Day 348 - Galesburg
Swedes first came to Galesburg because they were dissatisfied with the Bishop Hill Colony thirty miles to the northeast. The town became a railroad center and attracted Swedish immigrants seeking employment. By 1912 more than one-third of the city was Swedish by birth or descent. The third-oldest Swedish Methodist Church in the Middle West was organized in Galesburg.
First Lutheran Church, 364 E. Water Street (309-343-3176; www.luther95.com), is one of the oldest congregations of the former Augustana Synod and one of the earliest congregations in Galesburg. The present sanctuary was built in 1928.
Carl Sandburg understood like no other poet the accomplishments and courage of ordinary men and women and this made him the most loved American poet of the 20th century. As a young man Carl Sandburg (18781967) was a milk driver, a bootblack, a soldier in the Spanish-American War, a hobo, a farmer, a door-to-door salesman, a journalist and more, before he understood his real calling. Sandburg’s popular verse was often read aloud or committed to memory by devoted fans. He was a great storyteller and a popular speaker and singer of the folksongs he collected. He is famous for his six-volume biography on Abraham Lincoln that was awarded a Pulitzer Prize for history in 1940. Carl Sandburg only wrote one novel, Remembrance Rock. His last book of poems called The People, Yes is said to be his best. According to an American literary historian “a foreigner will find more of America in The People, Yes, than in any other book we can give him”. While Sandburg’s autobiographical Always the Young Strangers should probably be required reading for anybody with an immigrant background.

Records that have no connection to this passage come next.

Computed values

Task: estimate the HSE06 on r2SCAN geometries result for an H atom (of a hydroxyl; nearest O at 1.007 and 1.64 Å; its O has Zn at 2.00 Å (which has 5 O), In at 2.18 Å (6 O), In at 2.25 Å (6 O)) at interstitial H (charge +1; as a hydroxyl; nearest metals Ga at 2.4 Å, In at 2.5 Å, Zn at 2.6 Å, In at 2.6 Å and Zn at 3.0 Å) in amorphous InGaZnO_x (In/Ga/Zn molar ratio 2/1/1) (remark: such values missed their lab check, which had only other elements; a learned potential made the glass).
Answer: ²H quadrupole coupling constant C_Q 0.175 MHz and η_Q 0.05

Task: estimate the LAK on r2SCAN geometries result for an H atom (neighbours In at 1.79 Å (which has 4 O), In at 2.06 Å (5 O); nearest O at 2.52 and 2.55 Å) at interstitial H (charge -1; as H on metal; nearest metals In at 1.8 Å, In at 2.1 Å, Zn at 2.6 Å, Ga at 3.1 Å and In at 3.2 Å) in amorphous InGaZnO_x (In/Ga/Zn molar ratio 3/1/2) (remark: such values missed their lab check, which had only other elements; a learned potential made the glass; usually not the lowest form at this charge).
Answer: ²H quadrupole coupling constant C_Q 0.058 MHz and η_Q 0.29

Task: estimate the HSE06 on r2SCAN geometries result for an H atom (of a hydroxyl; nearest O at 0.977 and 2.14 Å; its O has In at 2.10 Å (which has 6 O), In at 2.13 Å (5 O)) at an O vacancy holding two H (charge +2; as one H on metal and a hydroxyl; the missing O was bonded to 3 Zn; nearest metals Zn at 1.8 Å, Zn at 2.2 Å, Zn at 2.5 Å, Zn at 3.2 Å and In at 3.7 Å) in a-InGaZnO4 (cooling rate 270 K/ps) (remark: such values missed their lab check, which had only other elements; a learned potential made the glass).
Answer: ²H quadrupole coupling constant C_Q 0.263 MHz and η_Q 0.06

Q: What does r2SCAN give for an H atom (neighbours Zn at 1.72 Å (which has 3 O), Zn at 1.83 Å (4 O); nearest O at 2.46 and 2.48 Å) at interstitial H (charge -1; as H on metal; nearest metals Zn at 1.7 Å, Zn at 1.8 Å, Zn at 2.5 Å, Zn at 2.6 Å and Zn at 3.0 Å) in amorphous indium zinc oxide with an atomic In:Zn ratio of 1:3 (remark: such values missed their lab check, which had only other elements; a learned potential made the glass; usually not the lowest form at this charge; includes a lasting rearrangement of the glass; the sign means little, as η is near 1)?
A: The ²H quadrupole coupling constant C_Q is -0.026 MHz and the η_Q is 0.90.

Task: estimate the HSE06 on r2SCAN geometries result for an H atom (of a hydroxyl; nearest O at 0.983 and 1.86 Å; its O has Ga at 1.88 Å (which has 4 O), Zn at 1.99 Å (3 O)) at an O vacancy holding two H (charge +2; as one H on metal and a hydroxyl; the missing O was bonded to 2 In and 2 Zn; nearest metals Zn at 1.8 Å, In at 2.1 Å, In at 2.4 Å, Zn at 3.0 Å and Ga at 3.4 Å) in amorphous In-Ga-Zn oxide (In:Ga:Zn = 1:1:2) (remark: such values missed their lab check, which had only other elements; a learned potential made the glass).
Answer: ²H quadrupole coupling constant C_Q 0.243 MHz and η_Q 0.07

Q: What does r2SCAN give for an H atom (of a hydroxyl; nearest O at 0.980 and 1.88 Å; its O has Ga at 2.06 Å (which has 5 O), In at 2.25 Å (5 O)) at interstitial H (charge -1; as a hydroxyl; nearest metals Ga at 2.5 Å, In at 2.6 Å, Ga at 2.8 Å, In at 3.2 Å and In at 3.3 Å) in amorphous In-Ga oxide (In:Ga = 1:1) (remark: such values missed their lab check, which had only other elements; a learned potential made the glass; metals trap two of the electrons, and in HSE06 such forms are almost never as stable as charge +1)?
A: The ²H quadrupole coupling constant C_Q is 0.250 MHz and the η_Q is 0.04.

Q: What does HSE06 on r2SCAN geometries give for an H atom (neighbours Ga at 1.68 Å (which has 3 O), Zn at 2.01 Å (3 O); nearest O at 2.77 and 2.88 Å) at an O vacancy holding one H (charge +1; as H on metal; the missing O was bonded to 1 In, 1 Ga and 2 Zn; nearest metals Ga at 1.8 Å, Zn at 2.0 Å, Zn at 2.4 Å, In at 2.6 Å and Zn at 3.5 Å) in amorphous InGaZnO_x (In/Ga/Zn molar ratio 2/1/3) (remark: such values missed their lab check, which had only other elements; a learned potential made the glass)?
A: The ²H quadrupole coupling constant C_Q is 0.053 MHz and the η_Q is 0.15.

Task: estimate the HSE06 on r2SCAN geometries result for an H atom (of a hydroxyl; nearest O at 0.981 and 1.85 Å; its O has Zn at 1.99 Å (which has 4 O), Ga at 2.10 Å (5 O)) at interstitial H (charge -1; as a hydroxyl; nearest metals Zn at 2.3 Å, Ga at 2.4 Å, Ga at 2.4 Å, In at 2.8 Å and In at 3.2 Å) in amorphous InGaZnO_x (In/Ga/Zn molar ratio 1/3/2) (remark: such values missed their lab check, which had only other elements; a learned potential made the glass; metals trap two of the electrons, and in HSE06 such forms are almost never as stable as charge +1; includes a lasting rearrangement of the glass).
Answer: ²H quadrupole coupling constant C_Q 0.243 MHz and η_Q 0.08

Task: estimate the HSE06 on r2SCAN geometries result for an H atom (neighbours In at 1.92 Å (which has 5 O), In at 2.15 Å (4 O); nearest O at 2.70 and 2.76 Å) at an O vacancy holding one H (charge +1; as H on metal; the missing O was bonded to 2 In, 1 Ga and 1 Zn; nearest metals In at 2.1 Å, Zn at 2.2 Å, In at 2.2 Å, Ga at 2.4 Å and In at 3.6 Å) in amorphous InGaZnO_x (In/Ga/Zn molar ratio 10/1/1) (remark: such values missed their lab check, which had only other elements; a learned potential made the glass).
Answer: ²H quadrupole coupling constant C_Q 0.030 MHz and η_Q 0.69

Task: estimate the HSE06 on r2SCAN geometries result for an H atom (neighbours Ga at 1.53 Å (which has 3 O); nearest O at 2.55 and 2.60 Å) at an O vacancy holding one H (charge -1; as H on metal; the missing O was bonded to 1 In, 2 Ga and 1 Zn; nearest metals Ga at 1.6 Å, In at 1.8 Å, Ga at 2.1 Å, Zn at 2.6 Å and Zn at 3.6 Å) in amorphous InGaZnO_x (In/Ga/Zn molar ratio 1/2/1) (remark: such values missed their lab check, which had only other elements; a learned potential made the glass; metals trap two of the electrons, and in HSE06 such forms are almost never as stable as charge +1).
Answer: ²H quadrupole coupling constant C_Q 0.082 MHz and η_Q 0.02

Q: What does HSE06 on r2SCAN geometries give for an H atom (neighbours Zn at 1.65 Å (which has 3 O), In at 1.84 Å (4 O); nearest O at 2.59 and 2.67 Å) at interstitial H (charge -1; as H on metal; nearest metals Zn at 1.7 Å, In at 1.8 Å, Zn at 2.6 Å, Zn at 3.1 Å and Ga at 3.2 Å) in amorphous In-Ga-Zn oxide (In:Ga:Zn = 5:1:3) (remark: such values missed their lab check, which had only other elements; a learned potential made the glass; usually not the lowest form at this charge)?
A: The ²H quadrupole coupling constant C_Q is 0.067 MHz and the η_Q is 0.48.

Task: estimate the LAK on r2SCAN geometries result for an H atom (neighbours Ga at 1.78 Å (which has 5 O), In at 1.99 Å (5 O); nearest O at 2.46 and 2.48 Å) at interstitial H (charge -1; as H on metal; nearest metals Ga at 1.8 Å, In at 2.0 Å, Ga at 2.8 Å, Ga at 3.0 Å and Ga at 3.2 Å) in amorphous In-Ga-Zn oxide (In:Ga:Zn = 2:3:1) (remark: such values missed their lab check, which had only other elements; a learned potential made the glass; usually not the lowest form at this charge).
Answer: ²H quadrupole coupling constant C_Q 0.032 MHz and η_Q 0.68

Q: What does HSE06 on r2SCAN geometries give for an H atom (of a hydroxyl; nearest O at 0.979 and 1.72 Å; its O has Zn at 1.96 Å (which has 4 O), Zn at 1.99 Å (5 O), In at 2.21 Å (4 O)) at interstitial H (charge -1; as a hydroxyl; nearest metals Zn at 2.4 Å, Zn at 2.6 Å, Zn at 2.6 Å, Ga at 2.7 Å and In at 2.7 Å) in amorphous InGaZnO_x (In/Ga/Zn molar ratio 1/1/4) (remark: such values missed their lab check, which had only other elements; a learned potential made the glass; the structure isn't a minimum in HSE06; it may ionize in a larger cell; metals trap two of the electrons, and in HSE06 such forms are almost never as stable as charge +1)?
A: The ²H quadrupole coupling constant C_Q is 0.241 MHz and the η_Q is 0.03.

Q: What does r2SCAN give for an H atom (of a hydroxyl; nearest O at 0.977 and 2.03 Å; its O has Zn at 2.09 Å (which has 4 O), In at 2.16 Å (6 O), Zn at 2.18 Å (6 O)) at interstitial H (charge +1; as a hydroxyl; nearest metals Zn at 2.4 Å, Zn at 2.6 Å, In at 2.7 Å, In at 2.7 Å and In at 2.8 Å) in amorphous In-Ga-Zn oxide (In:Ga:Zn = 2:2:1) (remark: such values missed their lab check, which had only other elements; a learned potential made the glass)?
A: The ²H quadrupole coupling constant C_Q is 0.261 MHz and the η_Q is 0.04.

Q: What does LAK on r2SCAN geometries give for an H atom (neighbours Ga at 1.56 Å (which has 4 O); nearest O at 2.43 and 2.60 Å) at interstitial H (charge -1; as H on metal; nearest metals Ga at 1.6 Å, In at 2.5 Å, In at 2.7 Å, Ga at 3.2 Å and Ga at 3.3 Å) in amorphous InGaZnO_x (In/Ga/Zn molar ratio 3/2/1) (remark: such values missed their lab check, which had only other elements; a learned potential made the glass; usually not the lowest form at this charge; includes a lasting rearrangement of the glass)?
A: The ²H quadrupole coupling constant C_Q is 0.084 MHz and the η_Q is 0.10.

Q: What does HSE06 on r2SCAN geometries give for an H atom (neighbours Ga at 1.54 Å (which has 3 O); nearest O at 2.71 and 2.90 Å) at an O vacancy holding one H (charge +1; as H on metal; the missing O was bonded to 2 Ga and 2 Zn; nearest metals Ga at 1.7 Å, Zn at 2.5 Å, Zn at 2.7 Å, Zn at 3.4 Å and Ga at 3.6 Å) in amorphous Ga-Zn oxide (Ga:Zn = 1:2) (remark: such values missed their lab check, which had only other elements; a learned potential made the glass; includes a lasting rearrangement of the glass)?
A: The ²H quadrupole coupling constant C_Q is 0.084 MHz and the η_Q is 0.06.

You can still visit the little cottage near the railway in Galesburg where Carl Sandburg was born, one of seven children. His mother Clara Andersson and his father August Danielsson, who was a blacksmith, originated from the same area in Ostergötland but met and married in Galesburg, where about one third of the population at that time was Swedish. The town had one of the earliest Swedish Lutheran churches and the first Swedish language newspaper of any importance, but above all it was a railroad center with many job opportunities. Carl’s hardworking father could not write but he “read his Bible after a fashion”. For most of his life, Carl Sandburg was uninterested in his Swedish heritage, but by the time of the Swedish Pioneer Centennial he was a proud Swedish American and one of the main speakers at the Jubilee together with President Harry Truman and Prince Bertil of Sweden. Carl Sandburg visited Sweden both as a newspaper reporter 1918-19 and in his 82nd year as celebrated main speaker at a Swedish American Day at Skansen in Stockholm and as a recipient of a honorary degree at the University of Upsala. He visited his parents’ birthplaces in Östergötland and also collected material about the Swedish satirist and cartoonist Albert Engström that he wanted to write a book about. Sandburg loved Engström’s most popular cartoon creation, the bizarre and genial “Kolingen” a bum who was also a symbol of the freedom from conventions that Carl Sandburg always sought.
When John Steinbeck received the Nobel Prize in Literature, he said: “Of course I am glad to get it. But I wish it had gone to Sandburg. Damn it. He is America!”Carl Sandburg is buried under a “Remembrance Rock” behind the cottage where he was born in Galesburg (at 331 East Third St., open 9-5 daily, Phone 309-342-2361).